[FFmpeg-devel] [PATCH] avutil/lls: speed up performance of solve_lls

Tue Nov 24 04:28:07 CET 2015

On Mon, Nov 23, 2015 at 8:00 PM, Ganesh Ajjanagadde
<gajjanagadde at gmail.com> wrote:
> This is a trivial rewrite of the loops that results in better cache
> efficiency. Essentially, iterating backwards over an array is a bad
> idea, since it leads to many cache misses: forward iteration fetches a
> new cache line that gets subsequently used, while backwards iteration fetches the
> cache line thinking that the indexing would move forwards (the common behavior),
> resulting in many cache misses.
>
> Speedup is nontrivial. Benchmarks obtained by 10^6 iterations within
> solve_lls, with START/STOP_TIMER. File is tests/data/fate/flac-16-lpc-cholesky.err.
> Hardware: x86-64, Haswell, GNU/Linux.
>
> new:
>   12598 decicycles in solve_lls, 2096871 runs,    281 skips
>   12393 decicycles in solve_lls, 4193889 runs,    415 skips
>   12250 decicycles in solve_lls, 8387253 runs,   1355 skips
>   12585 decicycles in solve_lls,16775089 runs,   2127 skips
>   12785 decicycles in solve_lls,33550272 runs,   4160 skips
>   12483 decicycles in solve_lls,67101734 runs,   7130 skips
>   12610 decicycles in solve_lls,134202614 runs,  15114 skips
>
> old:
>   18101 decicycles in solve_lls, 2096659 runs,    493 skips
>   17850 decicycles in solve_lls, 4193609 runs,    695 skips
>   17757 decicycles in solve_lls, 8387458 runs,   1150 skips
>   17746 decicycles in solve_lls,16775207 runs,   2009 skips
>   17906 decicycles in solve_lls,33550820 runs,   3612 skips
>   17931 decicycles in solve_lls,67102891 runs,   5973 skips
>   17907 decicycles in solve_lls,134206693 runs,  11035 skips
>
> -------------------------------------------------------------------------------
> Barring asm for this function, there are two (more interesting) potential
> optimizations for the Cholesky decomposition here:
> 1. Notice that update_lls is doing a rank one update of the matrix via the var
> vector. Rank one update of the Cholesky decomposition can be done much more
> efficiently than a full blown decomposition, see e.g Wikipedia. This will almost
> certainly require some API thought.
>
> 2. LDL' form of the Cholesky factorization offers 2 main advantages:
> a) Avoiding sqrt and its associated cost, trading it off with extra multiplications.

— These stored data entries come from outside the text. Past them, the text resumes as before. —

Estimated by a model fitted to DFT

film of ScSe(100) on LaMg2(100) / ML-estimated r2SCAN+rVV10 / work of separation (WoS) 1.04 J/m²
film of ScPt3(100) on Co3O4(100) / ML-estimated r2SCAN+rVV10 (remark: this method failed a lab check: work of separation) / work of separation (WoS) 3.68 J/m²
Au(001) on MgSiN2(100) (β-NaFeO2 structure) / ML-estimated r2SCAN+rVV10 (remark: this method failed its lab check) / interfacial cleavage energy 1.54 J/m²
film of ZrTe2(0001) on BaMoO3(100) / ML-estimated r2SCAN+rVV10 / work of separation (WoS) 0.96 J/m²
film of Ba2Bi2O5(10-1) on PbF2(111) / ML-estimated r2SCAN+rVV10 / work of separation (WoS) 0.5 J/m²
film of ThRh3(100) on LaRh(010) / ML-estimated r2SCAN+rVV10 / work of separation (WoS) 3.6 J/m²
film of Ni3C(01-12) on V3B4(001) / ML-estimated r2SCAN+rVV10 / work of separation (WoS) 5.05 J/m²
film of Ti3InN(111) on ThP(100) / ML-estimated r2SCAN+rVV10 / work of separation (WoS) 2.32 J/m²
film of LaRh(010) on Zr3Te(100) / ML-estimated r2SCAN+rVV10 / work of separation (WoS) 2.05 J/m²
film of Rh2P(100) on Cu3VSe4(110) / ML-estimated r2SCAN+rVV10 (remark: this method failed a lab check: work of separation) / work of separation (WoS) 1.72 J/m²
P63/mmc Ti(0001) on Fm-3m RbI(110) / ML-estimated r2SCAN+rVV10 (remark: this method failed a lab check: work of separation) / work of separation (WoS) 0.6 J/m²
film of MoSe2(0001) on BaTiSi3O9(0001) / ML-estimated r2SCAN+rVV10 / work of separation (WoS) 0.36 J/m²
P-6m2 WC(10-10) on P-3m1 MgAl2C2(0001) / ML-estimated r2SCAN+rVV10 (remark: this method failed a lab check: work of separation) / work of separation (WoS) 2.16 J/m²
film of Sb2S3(100) on AgAlS2(101) / ML-estimated r2SCAN+rVV10 / work of separation (WoS) 0.27 J/m²
film of TiSi2(111) [Fddd] on Ni2B(101) / ML-estimated r2SCAN+rVV10 / work of separation (WoS) 4.15 J/m²
film of Mo2B(211) on FePt(001) / ML-estimated r2SCAN+rVV10 / work of separation (WoS) 5.48 J/m²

Estimates for ideal, clean interfaces

crystal; theory; remark; work of separation W_sep [J m-2]
Ir(111) covered by Nb3Au(100); estimated r²SCAN+rVV10; -; 5.16
P3121 GaPO4(0001) on Pnnm CaBr2(110); estimated r²SCAN+rVV10; -; 0.7
LiBr(100) covered by LuIr2(111); estimated r²SCAN+rVV10; this method failed a lab check: work of separation; 0.87
4H SiC(10-10) covered by ThSiO4(110); estimated r²SCAN+rVV10; -; 1.5
rhombohedral MoS2(0001) covered by PrB6(111); estimated r²SCAN+rVV10; this method failed a lab check: work of separation; 0.42
Fd-3m SrPd2(110) on F-43m GaN(110); estimated r²SCAN+rVV10; this method failed a lab check: work of separation; 2.14
rhombohedral trifluoride-type AlF3(01−12) with an Ag(001) overlayer; estimated r²SCAN+rVV10; this method failed a lab check: a work of adhesion's change between two substrates; 0.33
ZnGa2O4(111) covered by CuAl(10-1); estimated r²SCAN+rVV10; this method failed a lab check: work of separation; 3.02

Surrogate-model predictions

We ran ML-r2SCAN+rVV10 on MgAu(110) on a NaInS2(10-14) substrate (remark: this method failed a lab check: work of separation) and found that its work of separation W_sep is 0.75 J/m2.

When Si(111) on an InGaO3(10-12) substrate is calculated with ML-r2SCAN+rVV10, the work of separation W_sep is 2.42 J/m2.

When Ti(10-10) on a Ni(110) substrate is calculated with ML-r2SCAN+rVV10, the work of separation W_sep is 5.68 J/m2.

We ran ML-r2SCAN+rVV10 on tetragonal YSi2(001) on a Ti2C(100) substrate and found that its work of separation W_sep is 2.94 J/m2.

When RbO(011) on a FeAs2(010) substrate is calculated with ML-r2SCAN+rVV10, the work of separation W_sep is 0.37 J/m2.

We ran ML-r2SCAN+rVV10 on ScPt(110) on a ScAuSn(110) substrate (remark: this method failed a lab check: work of separation) and found that its work of separation W_sep is 2.65 J/m2.

We ran ML-r2SCAN+rVV10 on NdGa2(10-12) on a GaS(0001) substrate (remark: this method failed a lab check: work of separation) and found that its work of separation W_sep is 0.77 J/m2.

When Pd(001) on Bi2O3(010) (bismite structure) is calculated with ML-r2SCAN+rVV10 (remark: this method failed a lab check: a work of adhesion's change between two substrates), the work of separation W_sep is 1.11 J/m2.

Estimated by a model fitted to DFT

compound  theory  remark  ideal work of separation [J m⁻²]
YAlO3 (110)/SrCaGe (100)  ML-estimated r2SCAN+rVV10  -  1.54
P63/mmc Ru2B3(10-12) on Cmcm BaPdS2(010)  ML-estimated r2SCAN+rVV10  this method failed a lab check: work of separation  1.62
Pt (111)–B-type pentoxide-type Nb2O5 (110) interface  ML-estimated r2SCAN+rVV10  this method failed a lab check: a work of adhesion's change between two substrates  1.11
CaCO3 (0001)/GaF3 (0001)  ML-estimated r2SCAN+rVV10  -  1.1
Pm-3m CsPbF3(110) on P4mm BaTiO3(100)  ML-estimated r2SCAN+rVV10  -  1.37
MnPt (001)/LiF (100)  ML-estimated r2SCAN+rVV10  this method failed a lab check: work of separation  0.75
Im-3m Cs(110) on I4/mcm Ta2Ni(211)  ML-estimated r2SCAN+rVV10  -  0.92
I41/amd YSi2(001) on Pm-3m SmRh(110)  ML-estimated r2SCAN+rVV10  -  2.89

Estimated by a model fitted to DFT

Within ML-estimated r²SCAN+rVV10, Pm-3m YPd3(100) on F-43m ZnTe(100) (remark: this method failed a lab check: work of separation) is found to have an interfacial work of separation of 1.57 J/m².
Within ML-estimated r²SCAN+rVV10, Hf(0001) on TiSi2(001) (C54 structure) (remark: this method has passed no lab check, and failed one on pairs that react) is found to have an interfacial work of separation of 3.93 J/m².
Within ML-estimated r²SCAN+rVV10, the monoclinic MoTe2 (001)/cubic MgSe2 (110) interface (remark: this method failed a lab check: work of separation) is found to have an interfacial work of separation of 0.38 J/m².
Within ML-estimated r²SCAN+rVV10, P63/mmc NiSb(10-11) on Im-3 IrAs3(100) (remark: this method failed a lab check: work of separation) is found to have an interfacial work of separation of 1.98 J/m².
Machine-learning estimates, not calculations

[surrogate hybrid DFT (HSE06)] monoclinic ZrO2 (space group P21/c), vacancy of O next to interstitial vanadium (V, which isn't a vacancy): binding energy of the complex (V_O′ + vanadium_i′ → (V_O-vanadium_i)′′, isolated defects minus complex) = 1.3 eV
Rough figures, taken from calculations and perturbed at random

According to approximate HSE06, interstitial K beside a S atom occupying an O site in α-quartz SiO2 (remark: S_O–K_i(+1) is lower with its parts further apart; the host may rearrange around S_O–K_i(-1)) has a CBM-referenced depth of ε(+1/-1) of 1.41 eV.
At the approximate HSE06 level, the first-neighbour pair formed by C on the Al sublattice and C occupying one Al site in alpha-Al2O3 shows a depth of the +4/+3 level below the CBM of 8.22 eV.
According to approximate HSE06, O in place of one P atom in zinc-blende GaP has a depth of the +1/0 level below the CBM of 1.01 eV.
At the approximate HSE06 level, H at an interstitial site directly beside a vacant B site in c-BN shows a distance of the 0/-1 level below the conduction band of 4.3 eV.
According to approximate HSE06, Sr on Hf's site in HfO2 (space group Pca21) has a transition level below conduction band (0/-2) of 4.92 eV.
According to approximate HSE06, the Ca-on-Zr substitution as a nearest neighbour of N at a site normally held by O in monoclinic ZrO2 has a charge transition level (+2/+1) below the conduction band minimum of 3.01 eV.
At the approximate HSE06 level, Ga on In's site next to Mo on In's site in bixbyite In2O3 (space group Ia-3) shows a +2/+1 transition level relative to the CBM (downward) of 0.4 eV.
At the approximate HSE06 level, a nearest-neighbor pair of an Al_Si substitution and substitutional Al on the Si sublattice in beta-SiC shows a transition level below conduction band (0/-1) of 1.82 eV.
According to approximate HSE06, the nearest-neighbour pair of Mg occupying one C site and one Si atom in place of a host C atom in diamond has a transition level below conduction band (+1/0) of 5.27 eV.
According to approximate HSE06, a nearest-neighbor pair of Si in place of one Sc atom and F on the O site in cubic Sc2O3 has a +2/0 thermodynamic level below the CBM of 0.65 eV.
At the approximate HSE06 level, Al in place of one Si atom in zircon, ZrSiO4 shows a CBM-referenced depth of ε(+1/0) of 6.46 eV.
According to approximate HSE06, a nearest-neighbor pair of In in place of one Cd atom and Cl replacing a Te atom in zinc-blende CdTe has a transition level below conduction band (+2/0) of 0.8 eV.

Rough figures, taken from calculations and perturbed at random

Q: What does approximate HSE06 give for B incorporated on the Ga sublattice neighboring interstitial N in GaN?
A: The transition level above valence band (+3/+2) is 0.02 eV.

Task: estimate the approximate HSE06 result for Ca on Hf's site next to Si on Hf's site in monoclinic HfO2 [P21/c] (remark: some electrons of Ca_Hf–Si_Hf(-3) may be the host's own).
Answer: transition level above valence band (-2/-3) 5.41 eV

Q: What does approximate HSE06 give for a H interstitial defect neighboring interstitial O in sapphire (Al2O3)?
A: The binding energy (positive if they attract) (H_i(+1) + O_i(-2) → H_i–O_i(-1)) is 1.73 eV.

Q: What does approximate HSE06 give for Y on Al's site next to Zr on Al's site in wurtzite AlN [P63mc]?
A: The transition level above valence band (0/-1) is 4.97 eV.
Estimated by a model fitted to DFT

formula, theory, work of interfacial separation [J/m²]
P63/mcm Zr5Si3(10-10) on P63/mmc La(0001), ML-r²SCAN+rVV10, 2.54
cubic ZrB12(111)/cubic Cu3Au(100) interface, ML-r²SCAN+rVV10, 4.1
orthorhombic Sr2In2O5(100)/cubic ScNiSb(100) interface, ML-r²SCAN+rVV10, 2.64
cubic SrPd2(100)/orthorhombic Y3Ge5(011) interface, ML-r²SCAN+rVV10, 2.57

Machine-learning estimates, not calculations

ML-estimated r2SCAN+rVV10 predicts that FeGa3(101) on a KHgF3(110) substrate has a work of separation of 2.3 J/m².
ML-estimated r2SCAN+rVV10 predicts that CuAl(10-1) on a ZrPtGe(001) substrate has a work of separation of 3.5 J/m².
ML-estimated r2SCAN+rVV10 gives ZrC(100) on a cubic C(100) substrate (remark: this method failed a lab check: work of separation) a work of separation of 4.5 J/m².
ML-estimated r2SCAN+rVV10 predicts that Ca(001) on Ta2O5(110) (B-type pentoxide structure) (remark: this method failed a lab check: a work of adhesion's change between two substrates) has a work of separation of 1.8 J/m².
ML-estimated r2SCAN+rVV10 predicts that LuS(100) on an AlP(110) substrate (remark: this method failed a lab check: work of separation) has a work of separation of 1.1 J/m².
ML-estimated r2SCAN+rVV10 gives I4/mmm WSi2(101) on P6/mmm TaB2(10-11) a work of separation of 3.7 J/m².
ML-estimated r2SCAN+rVV10 gives Im-3m Fe(110) on R-3c IrF3(10-14) (remark: this method failed a lab check: work of separation) a work of separation of 3.2 J/m².
ML-estimated r2SCAN+rVV10 gives MoB(001) on a Ca3VN3(001) substrate (remark: this method failed a lab check: work of separation) a work of separation of 2.4 J/m².
ML-estimated r2SCAN+rVV10 predicts that Ge(110) on an AgGaS2(101) substrate has a work of separation of 1.1 J/m².
ML-estimated r2SCAN+rVV10 predicts that Sb2Se3(101) on a BaH2(100) substrate has a work of separation of 0.5 J/m².
ML-estimated r2SCAN+rVV10 predicts that BaGeF6(01-12) on a cubic CuI(110) substrate has a work of separation of 0.2 J/m².
ML-estimated r2SCAN+rVV10 predicts that CaTi2O4(001) on a PdGa(100) substrate has a work of separation of 1.6 J/m².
Machine-learning estimates, not calculations

At the ML-HSE06 level, an I_C substitution beside a Be atom occupying a Si site in 4H-SiC (remark: shallow levels aren't counted) shows a ε(+1/0) − E_V of 2.62 eV.
According to estimated HSE06, substitutional Nb on the Hf site immediately neighbouring Ta occupying one Hf site in polar orthorhombic HfO2 has a pair binding energy for a Fermi level at mid-gap of 0.04 eV.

> This may or may not be worth the computational cost, though it seems like in
> FFmpeg, the Cholesky operates on small matrices of dim ~ 3-50, resulting in
> not too many extra multiplies.
> b) It provides benefits especially in the poorly conditioned
> case since one does not have to worry about nan's and associated tainting due
> to the sqrt.
> This may or may not require API thought.
>
> I personally view 1 as being more unambiguously worthy of exploration at this stage.
>
> Signed-off-by: Ganesh Ajjanagadde <gajjanagadde at gmail.com>
> ---
>  libavutil/lls.c | 6 +++---
>  1 file changed, 3 insertions(+), 3 deletions(-)
>
> diff --git a/libavutil/lls.c b/libavutil/lls.c
> index f77043b..9fd756e 100644
> --- a/libavutil/lls.c
> +++ b/libavutil/lls.c
> @@ -55,7 +55,7 @@ void avpriv_solve_lls(LLSModel *m, double threshold, unsigned short min_order)

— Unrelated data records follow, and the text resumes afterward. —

These calculated values have been blurred a little, so none is exact.

Note that the approximate r2SCAN+rVV10 ideal work of separation (unrelaxed) for the 1L h-BN/PdBi2 interface is 0.54 J/m2.
For the segregation energy from bulk Si0.25Ge0.75 for interstitial Li at the Ge/Si0.25Ge0.75(001) interface (1.59·10¹⁴ at./cm²) (remark: the alloy is an ordered stand-in), the approximate r²SCAN value is about 0.1 eV.
For the valence band offset of the film with respect to the substrate of the Al2O3(100) [C2/m]/DyCl3(001) [Cmcm] interface (remark: 4f levels left out), approximate r2SCAN+rVV10 with HSE06 band edges yields about 1.14 eV.
The association energy for Si_Hf^- + Si_Hf^- ⇌ (Si_Hf-Si_Hf)^2- (isolated defects minus complex) for Si on Hf's site next to Si on Hf's site in HfZrO4 (Pc, an ordered alloy) (remark: some electrons of Si_Hf–Si_Hf(-2) may be the host's own), according to approximate r²SCAN, is about 1.0 eV.
As for tantalum substituting for zirconium adjacent to a vacancy on the oxygen sublattice in monoclinic zirconium(IV) oxide (No. 14), the E(d = 4.57 Å) − E(nearest pair) for q = +3 (lowest found) with approximate r²SCAN comes out at 0.01 eV.
In the case of interstitial Se in the amorphous film of an a-Ti0.50Si0.50/Si contact (site 1, 4 Ti and 6 Si neighbors, wide sample 1), the electron Schottky barrier shift Δφ_Bn from approximate r2SCAN (VASP, relaxed) is about -0.15 eV.
Next is a substitutional boron impurity adjacent to a substitutional gallium impurity in diamond cubic elemental silicon, where approximate HSE puts the association energy for neutral defects (isolated defects minus complex) at 0.57 eV.
The grain boundary segregation energy per defect that approximate r2SCAN (Ansatz, on a learned potential's structure, grain ang: 16, mesh ang: 40, relaxed ang: 11) assigns to a Σ5(310) grain boundary in Ir with Cl for its roomy atom is about -2.79 eV.
If you need the vacancy formation energy for vacancy-mediated indium diffusion on the gold sublattice in fcc gold (No. 225), approximate r²SCAN gives about 0.56 eV.
The predicted conduction band offset of the film with respect to the substrate for the CdTe(110) [F-43m]/V2O5(001) [P21/m] interface, using approximate r2SCAN+rVV10 with HSE06 band edges, is about 0.21 eV.
Estimated valence band offset of the film with respect to the substrate for the Mg2SiO4(101) [Pnma]/Cu2CdGeSe4(001) [I-42m] interface (approximate r2SCAN+rVV10 with HSE06 band edges): about -2.52 eV.
According to approximate r²SCAN, the work of separation W_sep without relaxation for a-ZrO2 covered by BeIr (remark: a learned potential made the glass) equals 3.27 J/m2.
We report the approximate r2SCAN+rVV10 work of separation for Cu3Sn(001) [Pmmn] covered by YSi2(001) [I41/amd] as 2.1 J/m2.
The grain boundary segregation energy per defect for a Σ5(210) grain boundary in Mo with vacancies at both the loose and tight sites, according to approximate r²SCAN, is -2.43 eV.

Surrogate-model predictions

Pm-3n V3Si(100) on Fm-3m Pt(110) | ML-r2SCAN+rVV10 | work of separation 5.9 J/m²
tetragonal Nb3Si(100)/orthorhombic ScGe(001) interface | ML-r2SCAN+rVV10 | work of separation 2.8 J/m²
face-centered cubic Au(110)/fcc Cu(110) interface | ML-r2SCAN+rVV10 | work of separation 2.8 J/m²
trigonal InSiTe3(0001)/rhombohedral KErS2(0001) interface | ML-r2SCAN+rVV10 | work of separation 0.3 J/m²
P63/mmc PdTe(10-10) on P63/mmc Nb2GaC(0001) | ML-r2SCAN+rVV10 | work of separation 3.3 J/m²
cubic Ir(111)/trigonal Nd2O2Se(01-11) interface | ML-r2SCAN+rVV10 (remark: this method failed a lab check: work of separation) | work of separation 1.5 J/m²
Fd-3m YNi2(111) on R-3m Sb2Te3(0001) | ML-r2SCAN+rVV10 (remark: this method failed a lab check: work of separation) | work of separation 2 J/m²
γ-Ni(100)/hexagonal TaB2(10-11) interface | ML-r2SCAN+rVV10 | work of separation 4.1 J/m²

>          for (j = i; j < count; j++) {
>              double sum = covar[i][j];
>
> -            for (k = i - 1; k >= 0; k--)

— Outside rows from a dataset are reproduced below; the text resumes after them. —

Machine-learning estimates, not calculations

| Compound | Space group | System | Theory | Remark | Result |
|---|---|---|---|---|---|
| monoclinic ZrO2 | P21/c | Hf on Zr's site next to interstitial Li | surrogate hybrid DFT (HSE06) | - | binding energy for neutral pair from neutral constituents (positive = bound) 0.01 eV |
| 4H-silicon carbide | - | B_{C}–Ag_{Si} pair | surrogate hybrid DFT (HSE06) | shallow levels aren't counted | (0/−1) charge transition level above the VBM 1.19 eV |
| bixbyite yttrium oxide | - | gold interstitial migration, charge state +3 | ML-predicted DFT (r2SCAN) | - | migration barrier 1.6 eV |
| fcc platinum | - | vacancy-assisted diffusion of substitutional palladium on platinum sites | ML-predicted DFT (r2SCAN) | - | migration barrier 1.43 eV |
These calculated values have been blurred a little, so none is exact

| compound | symmetry | case | method | remark | result |
|---|---|---|---|---|---|
| ferroelectric orthorhombic HfO₂ | - | C–Mg defect pair (C(O)–Mg(Hf)) | approximate hybrid DFT (HSE06) | - | (2+/+) CTL above the VBM 3.56 eV |
| alpha-GaN | - | Be–In defect pair (Be(Ga)–In(Ga)) | approximate hybrid DFT (HSE06) | - | acceptor ionization energy (0/−) -0.27 eV |
| diamond cubic Si | - | Pt–Se defect pair (Pt(Si)–Se(Si)) | approximate hybrid DFT (HSE06) | - | (2+/+) CTL above the VBM -0.18 eV |
| C-type Y₂O₃ | - | Zr–vacancy defect pair (Zr(Y)–V(O)) | approximate hybrid DFT (HSE06) | - | (−/2−) CTL above the VBM 5.62 eV |
| 4H-SiC | P6₃mc | C–O defect pair (Cᵢ–Oᵢ) | approximate hybrid DFT (HSE06) | - | (−/2−) CTL above the VBM 2.66 eV |
| beta-Ga₂O₃ | C2/m | Fe–Li defect pair (Fe(Ga)–Li(Ga)) | approximate hybrid DFT (HSE06) | - | (−/2−) CTL above the VBM 1.55 eV |
| zinc blende SiGe | - | vacancy–F defect pair (V(Si)–Fᵢ), atomically ordered alloy | approximate hybrid DFT (HSE06) | v_Si–F_i(+1) can rearrange into a lower defect; v_Si–F_i(0) can rearrange into a lower defect | (+/0) CTL above the VBM -0.18 eV |
| beta-Si₃N₄ | P6₃/m | Hf dopant on a Si site (Hf(Si)) | approximate hybrid DFT (HSE06) | some electrons of Hf_Si(-2) may be the host's own | (−/2−) CTL above the VBM 5.58 eV |
| 2H-WSe2 | P63/mmc | N on Se's site | approximate hybrid DFT (HSE06) | - | acceptor ionization energy (0/−) 0.19 eV |
| wurtzite ZnO | - | Cu–In defect pair (Cu(Zn)–In(Zn)) | approximate hybrid DFT (HSE06) | - | (+/0) CTL above the VBM 3 eV |
| monoclinic InGaZnO₄ | P2/m | W–vacancy defect pair (W(In)–V(Ga)), atomically ordered alloy | approximate hybrid DFT (HSE06) | W_In–v_Ga can rearrange into a lower defect | (2+/+) CTL above the VBM 0.07 eV |
| α-Al2O3 | R-3c | F on O's site next to Zr on Al's site | approximate hybrid DFT (HSE06) | - | acceptor ionization energy (0/−) 6.21 eV |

Surrogate-model predictions

formula  symmetry  case  theory  remark  result
hexagonal La2O3  -  mobile interstitial As, q = +1  estimated r2SCAN  -  migration barrier 1.11 eV
m-hafnium dioxide  -  In substituting for Hf paired with interstitial vanadium  ML-hybrid DFT (HSE06)  -  pairing energy ((In_Hf–vanadium_i)′′ formed from In_Hf′ + vanadium_i′, > 0 is attractive) 0.17 eV
crystalline InGaZnO4, with Ga and Zn ordered in rows  -  nearest-neighbor pair of Sr replacing an In atom and Na on the In site  surrogate HSE06  -  binding energy (positive if they attract) (between neutral defects) 0.93 eV
α-Al2O3  -  Be on Al's site next to Si on Al's site  ML-predicted HSE06  -  binding energy of the +2 complex -0.08 eV
low quartz (SiO2)  -  Ba_Si-Zr_Si pair  ML-HSE06  -  binding energy (positive if they attract) (Ba_Si(-2) + Zr_Si(0) → Ba_Si–Zr_Si(-2)) 0.23 eV
TiO2  P42/mnm  Zn on Ti moving with a neighbouring V_Ti in charge state -6, rutile  ML-r2SCAN  -  migration barrier 1.59 eV
CaF2  Fm-3m  Be on Ca's site next to a vacancy of F  surrogate HSE06  -  binding energy (positive if they attract) (Fermi level at the conduction band's bottom) -0.03 eV
4H-SiC  -  Mg_Si-Sc_C complex  surrogate HSE06  shallow levels aren't counted  ε(+3/+2) referenced to the valence band edge 0.04 eV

> +            for (k = 0; k <= i-1; k++)
>                  sum -= factor[i][k] * factor[j][k];
>
>              if (i == j) {
> @@ -71,14 +71,14 @@ void avpriv_solve_lls(LLSModel *m, double threshold, unsigned short min_order)
>      for (i = 0; i < count; i++) {
>          double sum = covar_y[i + 1];
>
> -        for (k = i - 1; k >= 0; k--)
> +        for (k = 0; k <= i-1; k++)
>              sum -= factor[i][k] * m->coeff[0][k];
>
>          m->coeff[0][i] = sum / factor[i][i];
>      }
>
>      for (j = count - 1; j >= min_order; j--) {
> -        for (i = j; i >= 0; i--) {
> +        for (i = 0; i <= j; i++) {
>              double sum = m->coeff[0][i];
>
>              for (k = i + 1; k <= j; k++)
> --
> 2.6.2
>

Cache explanation in the message above is wrong, a far more complex
interaction regarding software/hardware prefetching is likely here.
Trouble is my laptop lacks the entry in the BIOS for this, so I don't
know my own settings.  I also don't know whether servers tend to have
this enabled or disabled due to it being ambiguous. Furthermore, these
change with time, compilers, etc.

It may be helpful if someone else can reproduce this speedup, find a
performance regression, or find a correct explanation.